Description

Introduction

We will use an updated version of logic.py that offers additional features. Make sure you download the new version from CatCourses and place it in your working directory. The version from last week will not allow you to solve this exercise.

Originally, to create a truth table for the expressions p∧q, and p∨q, we had to do the following:

myTable = TruthTable([’p’, ’q’], [’p and q’, ’p or q’])

We no longer have to provide the first parameter, so now we call:

myTable = TruthTable([’p and q’, ’p or q’])

The library goes through the list of propositions and figures out the variable names for us.

To solve the questions in this exercise, you have to examine the structure of the truth table built by the object TruthTable. This can be done by accessing the data member table. For example, the following lines extract the truth table and print it to the screen.

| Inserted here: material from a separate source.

choosing the steps, 2 runs (10 atoms): 26 to 65 s each on 8 vCPUs (AMD EPYC, Intel Xeon).", "r²SCAN+rVV10 single point of a molecule in our DFT code, with a search for lower electronic states, 2 runs (10 atoms): 25 to 65 s each on 8 vCPUs (AMD EPYC, Intel Xeon).", "rev-vdW-DF2 single point of a molecule in our DFT code, with a search for lower electronic states (10 atoms): 47 s on 8 vCPUs (Intel Xeon).", "RPBE single point of a molecule in our DFT code, with a search for lower electronic states (10 atoms): 29 s on 8 vCPUs (Intel Xeon).", "HSE06-D3(BJ) single point of a molecule in our DFT code, with a search for lower electronic states (10 atoms): 60 s on 8 vCPUs (Intel Xeon).", "ωB97M-V single point of a molecule in our DFT code, with a search for lower electronic states (10 atoms): 152 s on 8 vCPUs (Intel Xeon).", "rev-vdW-DF2 single point in our DFT code, with a search for lower electronic states (137 atoms): 85 s on 16 vCPUs (AMD EPYC).", "RPBE single point in our DFT code, with a search for lower electronic states (137 atoms): 110 s on 16 vCPUs (Intel Xeon).", "HSE06-D3(BJ) single point in our DFT code, with a search for lower electronic states (137 atoms): 660 s on 16 vCPUs (Intel Xeon).", "ωB97M-V single point in our DFT code, with a search for lower electronic states (137 atoms): 1,267 s on 16 vCPUs (AMD EPYC).", "rev-vdW-DF2 single points on 3 structures in our DFT code, with a search for lower electronic states (137 atoms): 180 s on 16 vCPUs (AMD EPYC).", "RPBE single points on 3 structures in our DFT code, with a search for lower electronic states (137 atoms): 190 s on 16 vCPUs (AMD EPYC).", "HSE06-D3(BJ) single points on 3 structures in our DFT code, with a search for lower electronic states (137 atoms): 2,022 s on 16 vCPUs (Intel Xeon).", "ωB97M-V single points on 3 structures in our DFT code, with a search for lower electronic states (137 atoms): 3,670 s on 16 vCPUs (AMD EPYC).", "r²SCAN+rVV10 force constants by finite differences in our DFT code, 4 runs (127 to 137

myTable = TruthTable([’p and q’, ’p or q’]) a = myTable.table print(a)

The truth table is represented by a list of lists, with each sublist representing a row in the truth table. To solve the following questions, it will be useful for you to first examine its structure and interact with it from the command line (e.g., to read out its elements).

1

Tautologies, contingencies and contradictions

Write a program that reads a logic expression from the keyboard and prints to the screen whether the expressions is a tautology, a contingency, or a contradiction. Your code should work for expressions with an arbitrary number of variables (i.e., do not assume the expression has only two variables and therefore the truth table has just four rows).

Optional – Logical Equivalences

This question will not give you extra credit, but you are invited to try it out if you finish early. Write a program that reads and arbitrary number of logical expressions and determines if they are all logically equivalent to each other.